International Society of Label Collectors & British Brewery Research
  
  
  

John W

# 1:   This is not going to be one of those long descriptions of where I was when I was 12 years old, then where I went to school. Not all of these labels are from my collection, and I will just add a bit about why I like each one. There is a connection with Somerset and the South of England generally; this is a great traditional design and those who know me might possibly detect a political significance in the colours.

Charlton

#2:  I have always liked the little pictures that you get on Hole’s labels. On this one you not only get Newark Castle, but also the Castle Brewery and Castle Stout. I have always wondered whether Castle Stout was any different from Invalid Stout, Double Stout, Nourishing Stout and so on.

Hole

#3:  I think this label is quite beautiful. It is the design of course, classic style, but who could possibly have thought of calling a beer Old Dog Fox back in the 1930s. Today, would we even notice?

Fox

#4:  I do have a thing about Stout. There must have been dozens of different names, even then. This label shows what can be done even with shades of grey.

Warwicks

#5:  Another colour combination that I think is particularly effective. Although the majority of the labels in my collection are oval or elliptical in shape, I do think that there are some lovely designs for rectangular labels, like this one from the time before the company was registered in the 1930s, when ( Lewes ) appeared on all their advertising material.

Beard & Co

#6:  Red and green, then red and brown and now red and black. A bit of a theme; another design I really like from a brewery close to my heart.

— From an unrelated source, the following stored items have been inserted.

Task: estimate the r2SCAN meta-GGA result for a (110) slab of ThNiSi [I4_1md] (film thickness 4.3 Å).
Answer: mean NN distance 2.394 Å, film thickness t from the outermost nuclear positions 2.825 Å and closest atom–atom distance 2.228 Å

Q: What does r2SCAN meta-GGA give for a neutral Y-on-Mg antisite in MgYSn2 [I-42m] (32-atom cell, from the pure elements)?
A: The ΔE_f is -0.82 eV.

Q: What does HSE06 hybrid DFT give for the (010) surface of NaSO2Br [P21/m] (11.0 Å film)?
A: The electron affinity (EA) is 4.44 eV.

Q: What does r2SCAN meta-GGA give for SrY2S3 [P-3m1]?
A: The DOS near E_F (about ±0.4 eV) is 0.304 states/eV per atom.

Q: What does HSE12+SOC give for the (010) surface of NaLiZnSe2 [C2/m] (8.1 Å film)?
A: The calculated minimum direct band gap is 3.058 eV.

Q: What does DFT (PBEsol) give for AgLiCdSiSeS3 [P1] (remark: doubtful)?
A: The hole effective mass (harmonic mean over directions) is 0.915 m_0.

Q: What does HSE06 hybrid DFT give for PbCd2STe2 [P3m1]?
A: The calculated largest E_g near the Fermi energy is 1.602 eV and the calculated E_gap (HOMO-LUMO) is 1.602 eV.

Q: What does DFT-LDA give for Ca3CrN3 [Cmcm]?
A: The DOS near E_F (about ±0.4 eV) is 0.425 states/eV per atom and the spin polarization ratio near the Fermi energy is 27.28 %.

Q: What does r2SCAN meta-GGA give for the (100) surface of PtZn3 [I4/mmm] (7.5 Å film) (remark: doubtful)?
A: The DOS near E_F (about ±0.2 eV) is 0.238 states/eV per atom.

Task: estimate the DFT (PBEsol) result for TiNi2Sn [Fm-3m].
Answer: DOS near E_F (about ±0.4 eV) 0.663 states/eV per atom

Task: estimate the MACE-MPA-0 (machine-learned potential) result for Ba3Pd2Ge4 [C2/m].
Answer: atomic volume 27.9 A^3/atom

Q: What does r2SCAN meta-GGA give for a (010) slab of Y2Cu2O5 [C2/m] (film thickness 7.8 Å)?
A: The ionization potential (IP) is 4.37 eV.

Task: estimate the MS-B86bl result for a (100) slab of Zr3Ga3Al [C2/m] (film thickness 9.7 Å).
Answer: work function φ 3.61 eV

Q: What does DFT (PBEsol) give for a Gd dopant on a Ru site in B2 ruthenium aluminide (12.5% Gd substitution)?
A: The unit-cell parameter a is 3.046 Å, the mean dopant–neighbour distance over the 8 closest atoms is 2.834 Å and the ΔV/V (per-atom volumes) is 7.251 %.

Q: What does HSE06 hybrid DFT give for the (010) surface of LaPdCuSn2 [P21/m] (8.9 Å film)?
A: The calculated band gap is 0.00 eV.

Q: What does vdW-DF2 give for Au8Al [I4/mmm]?
A: The DOS near E_F (about ±0.4 eV) is 0.340 states/eV per atom.

Task: estimate the DFT (PBEsol) result for Ir substituting for Zr in ZrSiO4 [I41/amd] (1 in 6).
Answer: unit-cell parameter a 6.607 Å, lattice parameter c 5.989 Å, mean dopant–neighbour distance over the 8 closest atoms 2.208 Å and ΔV/V (per-atom volumes) -0.283 %

Q: What does DFT-LDA give for Ag2V3S6Te [P-62m]?
A: The DOS near E_F (about ±0.4 eV) is 0.454 states/eV per atom.

Q: What does evGW0@r²SCAN give for an Ag dopant on an In site in thortveitite-type indium germanate [C2/m] (1 out of 6)?
A: The calculated E_gap (HOMO-LUMO) is 2.171 eV.

Q: What does r2SCAN meta-GGA give for Zr6FeGaSn [P-6]?
A: The E_mix (ref. Zr6FeGa2 and Zr6FeSn2, both P-62m) is -0.479 meV/atom.

Task: estimate the optB86b-vdW+U result for EuMgAl3 [F222].
Answer: DOS near E_F (about ±0.4 eV) 0.293 states/eV per atom, spin polarization ratio near the Fermi energy 3.95 % and largest atomic spin magnetic moment 6.730 μB

Task: estimate the B3PW91 result for SrCaU2O8 [P2/m].
Answer: calculated largest E_g near the Fermi energy 3.926 eV and calculated E_gap (HOMO-LUMO) 3.926 eV

Q: What does MACE-MPA-0 (machine-learned potential) give for Sc2Co3CuAu3 [Cm]?
A: The atomic volume is 15.4 A^3/atom.

Task: estimate the HISS result for Sc20TaGe11 [Amm2].
Answer: DOS near E_F (about ±0.4 eV) 0.433 states/eV per atom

Calculated properties

Q: What does SevenNet-l3i5 (machine-learned potential) give for Na4Br2IClF4 (Amm2, orthorhombic)?
A: The V/N is 21.0 Å³/atom.

Task: estimate the hybrid DFT (HSE06) result for Pd4Au (Immm, orthorhombic) (biaxially strained by +1.5% in the (010) plane).
Answer: electronic DOS in a window of about ±0.2 eV centered on the Fermi energy 0.895 states/eV per atom

Task: estimate the r2SCAN+D3(BJ) result for YGe2TaO8 (I-4m2, tetragonal).
Answer: formation energy from the elements -2.63 eV/atom

Q: What does DFT (PBEsol) give for TiCuZnIn (F-43m, cubic)?
A: The lowest zone-center optical phonon frequency (negative if imaginary) is 131.7 cm-1, the λep is 0.267 and the 300 K electron mean free path is 6.608 nm.

Task: estimate the hybrid DFT (HSE06) result for gamma′-TaCo3 (biaxially strained by +0.8% in the (111) plane).
Answer: lowest zone-center optical phonon frequency (negative if imaginary) 173.0 cm-1

Task: estimate the DFT (r2SCAN) result for Al3InPAsSb2 (Amm2, orthorhombic).
Answer: V/N 26.7 Å³/atom

Task: estimate the DFT (PBEsol) result for ZnZrNi2 (P4/mmm, tetragonal) (cell parameters taken from MgZrNi2).
Answer: electronic DOS in a window of about ±0.2 eV centered on the Fermi energy 0.769 states/eV per atom, average band velocity magnitude at EF 3.392 10⁵ m/s, direction-averaged Drude plasma frequency 4.700 eV, in-plane Drude plasma frequency 4.792 eV, bare c-axis plasma frequency ωp,c 4.513 eV and ρ × λ (directional average) 9.600 10⁻¹⁶ Ω m²

Q: What does DFT (r2SCAN) give for Ag2ZnSiSSe3 (Cm, monoclinic) (-2.4% (100) biaxial strain, out-of-plane dimension fixed)?
A: The lowest zone-center optical phonon frequency (negative if imaginary) is 35.03 cm-1.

First-principles data

Stillinger-Weber (force field) gives Hg3ZnS3Te (Pm) (remark: without LO-TO splitting) a top optical phonon of 414 cm⁻¹. PET-OMat-S (machine-learned potential) predicts that Sr₂MnO₃ (#71) (remark: without LO-TO splitting) has a top optical phonon of 538 cm⁻¹. r²SCAN gives Cd₅ZnS₄Te₂ (#156) (remark: without LO-TO splitting) a top optical phonon of 317 cm⁻¹. r²SCAN predicts that YScGe2O7 (C2) (-2.4% biaxial strain in the (001) plane, other dimensions held) (remark: without LO-TO splitting) has a top optical phonon of 947 cm⁻¹. PBEsol gives chalcopyrite ZnSiSb₂ (under biaxial strain of +1% in the (100) plane, other dimensions fixed) (remark: without LO-TO splitting) a top optical phonon of 330 cm⁻¹. PBEsol gives Sr₂NiO₃ (#71) (remark: without LO-TO splitting) a top optical phonon of 574 cm⁻¹. r²SCAN predicts that CuTiF₆ (#225) (remark: doubtful; without LO-TO splitting) has a top optical phonon of 689 cm⁻¹. PBEsol predicts that CdZn3S3Se (R3m) (+4.5% shear strain between [0001] and [11-20]) (remark: without LO-TO splitting) has a top optical phonon of 335 cm⁻¹. PET-OMat-S (machine-learned potential) predicts that LaCd₅ (#191) (remark: without LO-TO splitting) has a top optical phonon of 175 cm⁻¹. HSE06 predicts that beta-CoGa ((111) biaxial strain, ε = +3%) (remark: without LO-TO splitting) has a top optical phonon of 260 cm⁻¹. BEEF-vdW predicts that fluorite-type SrBr₂ (remark: without LO-TO splitting) has a top optical phonon of 108 cm⁻¹. r²SCAN gives La₇In (#225) (+4.5% strain along [110], no Poisson relaxation) (remark: without LO-TO splitting) a top optical phonon of 87 cm⁻¹. PBEsol gives Al₂In₂N₂PAs (#25) ((100) biaxial strain, ε = -1%) (remark: without LO-TO splitting) a top optical phonon of 614 cm⁻¹. r2SCAN+rVV10 predicts that GeBi4Te7 (P-3m1) (-3% biaxial strain in the (0001) plane, other dimensions held) (remark: without LO-TO splitting) has a top optical phonon of 165 cm⁻¹. r²SCAN gives Ni₂Si₃ (#194) (remark: without LO-TO splitting) a top optical phonon of 384 cm⁻¹. HISS gives MgCd₂S₂Te (#156) (pressure: 3 GPa) (remark: without LO-TO splitting) a top optical phonon of 330 cm⁻¹.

First-principles data

With r2SCAN+rVV10, we obtain for Co3Al2 [I4/mmm] a magnetic moment of 0.6 μB per atom.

Simulation summary

compound  space group  system  experiment  theory  result
rock-salt TiN  Fm-3m  +2.4% uniaxial strain along [111]  unstrained TiN (Fm-3m): volume 9.51 Å³/atom (diffraction)  GFN1-xTB (tight binding)  volume per atom 9.3 Å3/atom
CsCl-type SiRu  -  -  -  PBEsol+SOC  DOS near EF (about ±0.2 eV) 0.130 states/eV per atom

Simulation summary

compound; space group; system; theory; result; measured
Ag₂HgGeSe₄; I4̄, tetragonal; temperature: 300; Boltzmann equation in PET-MAD, on a structure that the potential relaxed and DFT didn't; average fractional linewidth Γ/ω at T = 300 K from the phonon BTE with an ML potential 14.40 %; -
ordered In₀.₅Ga₁.₅O₃; R3, rhombohedral; carriers: electrons; a thermal average over PBEsol's bands (fitted to HSE06's); conduction-band conductivity mass m*_σ based on HSE06 band energies 0.247 m0; -
BaCdOS; P6₃mc, hexagonal; -; r2SCAN; "shear elastic modulus 22 GPa; Young's modulus E 59 GPa"; -
Hf3MoC4; Cmmm; -; r2SCAN; atomic volume 11.8 Å3/atom; -
TiCuSn; P6₃mc, hexagonal; -; r²SCAN+rVV10, from the Fermi surface; mean plasma frequency 2.04 eV; -
wurtzite BeS; -; -; HSE06; "theoretical minimum direct band gap 6.24 eV; density ρ 2.38 g cm⁻³; decomposition energy ΔE_d (compound minus competing phases) 7 meV per atom"; BeS (ZnS type, F-43m): density 2.36 g/cm³
NiRu(BO₃)₂; R3̄, rhombohedral; temperature: 300; r²SCAN+U; "4-phonon to total scattering rate ratio τ_4ph⁻¹/τ_tot⁻¹ for heat-carrying modes (phonon BTE, r2SCAN+U, 300 K) 3.0 %; phonon mean free path at 50% cumulative lattice thermal conductivity at 300 K (BTE, r2SCAN+U) 45.6 nm; Δκ_lat/κ_lat on full isotopic enrichment of every element (r2SCAN+U, 300 K) 2.6 %"; -
MgC₂; P4₂/mnm, tetragonal; -; HSE06; magnetization M 0.00 μB/atom; -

Calculated properties

formula & case & functional & remark & O 1s binding energy shift in the initial-state approximation, relative to the O mean in the pristine film [eV] & O 1s binding energy shift in the initial-state approximation, relative to the same atom without the defect [eV] \\
\hline
low-density a-InGaZnO$_{4}$ model with ρ = 5.24 g·cm⁻³ & O atom (bonded to 1 Ga and 3 Zn; 3.57 Å from the defect) at an O vacancy (charge +2; the missing O was bonded to 2 In and 2 Zn; nearest metals Zn at 2.3 Å, In at 2.5 Å, Zn at 3.1 Å, Ga at 3.3 Å and In at 3.3 Å) & r2SCAN & not checked against measurements; a learned potential made the glass; without the cell's charged background, about 0.2 eV higher per unit of positive charge; with the core hole its sign may differ & -0.10 & -0.11 \\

Also worth mentioning is the contents statement, which appeared on so many labels in the 1930s and 40s. Was there a particular case which prompted the use of this sort of disclaimer?

Frome United

#7:  The combination of blue and yellow on a label has always interested me. I would have liked to include one of the Soulby, Sons and Winch labels, but the esteemed webmaster has asked me to steer clear of labels already featured on the site. This is understandable, so I am including this very attractive example from the Oldham Brewery Co. for their Darby (why???) Light Dinner Ale. I assume that this was a Pale Ale with a low alcohol content.

Oldham

#8:  Back to my liking for a brewery scene on a label. This is just a lovely example of design and conquer. And, of course it is still there as the Anglo Trading Estate Ltd and if you search the web, a photograph from exactly the same viewpoint can be found.

So what would distinguish a Dinner Ale from a Light Dinner Ale or even a Luncheon Ale?

Anglo Bavarian#9:  I felt my selection was too heavily biased towards oval labels. So for this one it is this lovely Nut Brown Ale from Rogers of Bristol. Shades of orange and brown, brilliant.

Rogers 3

#10:  To finish I just had to find another label with a topographical flavour. Not the Southsea Brewery, sadly, but still a very nice representation of what I assume is the castle and lighthouse. I couldn’t find a photo from the same viewpoint for this one, sorry.